Jordan Coleman, the son of the second-Black Mayor of the Big Apple, gave a reality check to pops, saying, “you can’t ban a genre of music.”

The 26-year-old, who works with drill rappers at Jay-Z’s Roc Nation, had some words for his own dad during an interview with Complex. 

“Coming out saying that the drill scene is going to be banned is outrageous because you can’t ban a genre of music — any kind of genre of music,” Jordan Coleman said.

During the Mayor’s press conference, he told the media his son shared drill songs with him and explained the basic themes of the rap style.

The New York Post says in text messages between Mayor Eric Adams and his son about the topic, the son checked his dad for talking about Drill music in an unflattering way.

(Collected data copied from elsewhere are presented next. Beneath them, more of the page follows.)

O 0.262 1.631 -2.568
Pb 2.889 1.995 -2.558
Pb 5.535 -3.422 -2.478
Pb -0.235 6.54 -2.511
Pb 2.738 11.413 -2.465
Pb 8.508 1.559 -2.427
Pb 5.965 6.59 -2.336
O 3.618 6.253 -2.068
Ti 2.602 8.066 -1.983
Ti 8.64 -1.706 -1.452
Ti 5.772 3.358 -1.523
Ti 2.932 -1.67 -1.41
Ti 0.005 3.258 -1.428
O 1.222 7.515 -0.765
O 8.805 0.061 -0.511
Pb 5.526 0.163 -0.454
O 4.39 2.471 -0.536
O 1.533 2.59 -0.463
O 2.597 10.084 -0.529
O 2.994 -0.044 -0.438
O 10.146 2.519 -0.394
O 7.246 2.582 -0.422
O 5.808 4.956 -0.436
O 7.327 7.403 -0.353
O 4.436 12.382 -0.421
As 4.156 7.777 -0.178
Pb 8.616 4.721 -0.091
Pb 3.115 5.029 -0.045
Zr 8.534 1.561 0.923
Zr 2.754 1.673 0.878
Zr 5.996 6.515 1.163
O 4.471 10.622 1.947
O 2.966 3.377 2.125
O 4.537 5.597 2.18

A periodic cell (AsO36Pb12Ti6Zr6, charge -3), relaxed in r2SCAN:
61
Lattice="5.7339 -6.621 -4.7477 -2.867 8.2762 -4.7477 5.7339 6.621 4.7477" pbc="T T T"
O 2.938 0.09 -7.423
O 4.424 2.363 -7.411
Ti 2.927 1.643 -6.096
O 1.479 5.539 -5.416
O 5.793 -1.657 -5.26
O 3.009 3.33 -5.238
O 4.338 5.986 -5.157
O 4.397 -4.053 -5.113
O 4.327 0.871 -5.065
O 1.609 0.885 -5.012
Pb 5.79 3.139 -4.955
O 7.17 6.002 -4.968
Pb 0.119 3.454 -4.81
Pb 8.39 8.135 -4.78
Zr 5.822 -0.087 -3.896
Zr 8.593 4.923 -3.835
Zr 2.935 5.139 -3.849
O 1.931 6.982 -3.506
O 4.476 3.885 -2.893
O 1.501 3.969 -2.854
O 4.206 8.862 -2.913
O 1.637 9.371 -2.944
O 1.831 -1.013 -2.829
O 7.513 -0.733 -2.828
O 6.021 1.7 -2.827
O 7.307 9.093 -2.733
O 4.523 -0.945 -2.647
Pb 2.878 1.948 -2.563
O 7.222 4.112 -2.622
Pb 5.518 -3.459 -2.518
Pb -0.248 6.541 -2.509
Pb 2.73 11.421 -2.469
O 0.285 1.567 -2.412
Pb 8.517 1.635 -2.445
Pb 5.831 6.666 -2.255
O 3.577 6.141 -2.172
Ti 2.629 7.986 -2.019
Ti 5.757 3.354 -1.542
Ti 2.925 -1.664 -1.425
Ti 8.641 -1.685 -1.438
Ti 0.022 3.252 -1.423
O 1.249 7.507 -0.786
O 4.379 2.464 -0.558
O 2.997 -0.018 -0.473
O 8.831 0.079 -0.515
Pb 5.514 0.155 -0.456
O 2.578 10.174 -0.537
O 1.522 2.626 -0.388
O 7.198 2.569 -0.35
O 5.809 4.943 -0.443
O 4.436 12.418 -0.394
Pb 8.578 4.707 -0.089
Pb 3.172 5.1 -0.082
As 4.15 7.81 -0.127
Zr 8.523 1.56 0.908
Zr 2.787 1.696 0.88
Zr 5.967 6.547 1.168
O 8.765 3.328 1.922
O 4.472 10.606 1.932
O 3.037 3.344 2.185
O 4.558 5.58 2.211

A periodic cell (AsO36Pb12Ti6Zr6, charge -1), relaxed in r2SCAN:
61
Lattice="5.7339 -6.621 -4.7477 -2.867 8.2762 -4.7477 5.7339 6.621 4.7477" pbc="T T T"
O 4.326 2.366 -7.42
Ti 2.926 1.643 -6.101
O 1.461 5.512 -5.307
O 5.789 -1.7 -5.211
O 4.297 5.958 -5.159
O 4.297 0.798 -5.101
O 2.889 3.26 -5.131
O 7.133 5.907 -5.025
Pb 5.828 3.221 -4.858
Pb 0.308 3.404 -4.798
Pb 8.407 8.1 -4.784
Zr 5.784 -0.042 -3.891
Zr 8.678 4.842 -3.897
Zr 2.972 5.248 -3.71
O 2.04 7.058 -3.405
O 4.113 9.08 -2.901
O 1.509 9.466 -2.876
O 3.076 -3.284 -2.84
O 1.87 -0.987 -2.797
O 7.492 -0.702 -2.848
O 5.947 1.746 -2.835
O 4.418 4.033 -2.793
O 1.516 4.094 -2.796
O 8.653 6.665 -2.788
O 0.158 1.682 -2.75
O 7.15 4.167 -2.715
O 7.254 9.003 -2.729
O 4.555 -0.974 -2.585
Pb 2.941 2.047 -2.58
Pb 8.526 1.521 -2.452
Pb -0.212 6.548 -2.508
Pb 5.56 -3.357 -2.432
Pb 6.154 6.525 -2.438
Ti 2.558 8.211 -1.91
O 3.669 6.479 -1.831
Ti -0.011 3.262 -1.45
Ti 5.799 3.367 -1.468
Ti 2.942 -1.678 -1.397
Ti 8.643 -1.712 -1.443
O 1.222 7.544 -0.727
O 2.604 10.04 -0.557
O 8.772 0.053 -0.521
O 1.509 2.524 -0.533
O 4.372 2.481 -0.538
O 7.263 2.554 -0.476
O 4.396 12.38 -0.462
O 3.005 -0.083 -0.393
Pb 5.543 0.173 -0.424
O 10.145 2.487 -0.432
O 5.848 4.922 -0.397
O 7.355 7.331 -0.396
As 4.215 7.537 -0.363
Pb 8.671 4.746 -0.081
Pb 2.97 4.901 0.031
Zr 2.716 1.646 0.865
Zr 8.557 1.556 0.931
Zr 6.015 6.477 1.155
O 4.466 10.651 1.948
O 2.876 3.419 2.054
Pb 5.667 3.144 2.244
O 4.544 5.59 2.212

A periodic cell (AsO36Pb12Ti6Zr6, charge +5), relaxed in r2SCAN:
61
Lattice="5.7339 -6.621 -4.7477 -2.867 8.2762 -4.7477 5.7339 6.621 4.7477" pbc="T T T"
O 4.252 2.286 -7.629
Ti 2.887 1.763 -6.281
O 4.345 0.816 -5.318
O 3.04 3.335 -5.252
O 7.12 5.684 -5.305
O 1.443 5.823 -5.265
O 5.773 -1.771 -5.135
O -1.378 5.951 -5.103
O 4.319 6.029 -5.047
Pb 5.635 3.421 -4.817
As 4.096 7.607 -4.205
Zr 5.776 0.018 -4.077
Zr 8.542 4.986 -3.953
Zr 2.732 4.876 -3.934
O 3.078 6.801 -2.963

Coleman said, “Dad, you cannot speak for me. I have Drill rappers on our label as clients, and I like Drill music. You cannot ban a genre. And I’m not sure why you said what you said, but I disagree.”

Still, Mayor Eric Adams is adamant that he has to do something, responding, ‘I understand what you’re saying, and you’re allowed to disagree. We come from different times.”


As reported by, the Mayor has been concerned with stopping gang violence by addressing the music that made rappers like Pop Smoke, Fivio Foreign, Sheff G, and Rah Swish popping.

In February, he challenged social media companies to step in. He told them, “You have a civic and corporate responsibility.”

“We pulled Trump off Twitter because of what he was spewing. Yet we are allowing music [with] displaying of guns, violence. We allow this to stay on the sites,” Mayor Adams said.

Coleman, though they disagree, understands why his dad is locked in on Drill rap.

“He has to understand that it’s a style people choose,” Coleman said. “There’s abstract art where people will throw paint on a canvas and then call it abstract. And then there’s mumble rap, and there’s other subgenres within Hip-Hop. His version of Hip-Hop was a little bit different from what my version of Hip-Hop is today.”

“As Mayor of any city, you want your city to be safe, and you want people to have a good time in your city. You want people to come there, not to kill people, but to spend money and to enjoy themselves and create memories,” Coleman added.

“So, I think his focus was on the social media companies to not promote the bragging of killing one another.”